Larger diameter wires provide more surface area for current flow. The larger the wire size being used, the less resistance the wire will have. Solid conductors provide less surface area when compared to stranded conductors. Stranded conductors have the capacity to carry greater currents when compared to solid conductors of the same gauge (size). This is because the individual strands of a stranded conductor contribute to greater surface area. This is why components which use large amounts of electricity have larger wires supplying current to them. All elements offer some degree of resistance. While copper wire, as an example, is a conductor, it too has a resistive value. For a given thickness of wire, the longer the wire, the greater the resistance. The shorter the wire, the less the resistance. When determining the proper wire for a circuit, both size (gauge) and length must be considered to design a circuit that can handle the current needed to provide enough power to the component being powered. With many materials, the higher the temperature, the greater the resistance (positive temperature coefficient). Some materials exhibit the opposite trait of lower resistance with higher temperatures (negative temperature coefficient). These principles are used in many of the sensors on the engine. As voltage flows through the wiring, these varying properties effect the overall performance of the electrical system, but the current is what actually does the work.
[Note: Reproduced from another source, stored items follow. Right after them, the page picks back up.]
As 6.187 9.053 19.506
Cs 10.333 5.959 19.79
Cs 3.956 15.208 19.849
As 2.393 1.717 19.899
Cs 9.634 20.63 19.856
Te 9.086 2.423 20.341
Cs 1.967 10.26 20.409
Te 5.404 11.415 20.446
Te 5.777 18.651 20.467
Te 7.456 14.744 21.181
Te 4.598 1.91 21.386
Cs -0.169 15.543 21.378
Te 6.968 7.515 21.503
As 0.164 2.742 21.792
Cs 3.337 5.48 21.751
Cs 2.226 20.218 21.88
Cs 8.609 10.852 21.962
As 7.02 17.123 22.294
Te 9.241 18.356 22.813
Cs 6.999 21.436 22.909
Te 0.089 0.66 23.294
Cs 7.583 4.124 23.255
Te -0.081 4.882 23.316

A (021) slab (8 As, 24 Cs and 24 Te atoms), relaxed in r2SCAN+rVV10 with the first 22 atoms held:
56
Lattice="13.9849 0 0 5.585 15.3198 0 0 0 27.4716" pbc="T T F"
Te 5.225 0.061 11.597
Te 9.23 9.867 11.694
Cs 12.825 7.729 12.131
Cs 11.319 2.372 12.24
Te 15.711 10.331 12.471
Te 15.142 4.586 12.566
Te 6.85 14.287 12.85
Te 5.078 6.443 12.908
Cs 5.562 10.326 13.093
As 9.397 13.972 13.361
Cs 8.969 6.639 13.532
Cs 4.325 2.945 13.94
As 9.482 10.932 14.111
Cs 13.317 14.578 14.379
Te 8.215 3.141 14.564
Te 12.029 10.616 14.622
Te 12.137 4.998 14.905
Te 17.153 14.573 15.001
Cs 15.959 7.212 15.231
Cs 14.453 1.855 15.34
Te 9.649 15.037 15.778
Te 8.068 9.523 15.874
Cs 10.808 8.353 8.421
As 10.282 2.41 8.53
Cs 14 5.17 8.687
Te 14.342 9.158 8.795
Te 12.709 1.562 8.852
Te 3.769 4.883 9.204
Te 4.419 10.747 9.219
Cs 6.35 7.55 9.477
Cs 7.662 12.688 9.628
Te 10.171 4.952 9.726
Te 8.832 0.726 9.897
Cs 2.1 1.739 10.314
As 16.548 9.168 10.268
Cs 6.863 3.57 10.902
Cs 12.783 12.069 10.874
Cs 17.21 13.737 11.053
As 2.942 6.142 11.338
As 10.352 3.442 16.134
Cs 15.653 11.166 16.419
Cs 6.43 6.014 16.57
Cs 6.096 12.835 16.598
As 10.731 0.416 17.203
Cs 11.194 7.844 17.157
Te 4.462 8.858 17.575
Te 3.122 4.631 17.746
Cs 11.216 12.215 17.844
Cs 6.944 2.034 17.994
Te 9.524 4.701 18.268
Te 14.46 14.157 18.252
Te 14.57 8.022 18.62
Te 12.937 0.425 18.677
Cs 13.279 4.413 18.784
As 3.012 7.174 18.942
Cs 2.486 1.231 19.051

There is a direct relationship between current, voltage and resistance. The relationship between current, voltage and resistance can be summed up by a statement known as Ohm's law.
Voltage (E) is equal to amperage (I) times resistance (R); or,
E=I x R
One volt will push one amp of current through one Ohm of resistance in one second’s time.
Ohm’s law can also be expressed as:
R=E/I or I=E/R
In each of these formulas, "E" is the voltage, "I" represents current (expressed in Amps) and "R" is resistance, expressed in Ohms. A majority of the electrical circuits in an automobile are designed to function at a voltage typically between 13.8 and 14.4 volts. When a stable voltage range is maintained, current flow is regulated by the resistance of the loads in any given circuit. The basic point to remember is that as the resistance of a circuit goes up, the amount of current that flows in the circuit will go down, so long as voltage remains the same.
Wattage
The amount of work that can be performed in an electrical circuit is the product of pressure (voltage) forcing current through a circuit. This combination of amperage and voltage is power. The unit of power is the watt (W). The relationship between power, voltage and current in direct current (DC) circuits is expressed as:
Power (W) is equal to amperage (I) times voltage (E); or,
W=I x E
For as much as power can be an indication of how much work can be performed it is also a requirement. A certain amount of current has to be forced through a component in order for that component to function.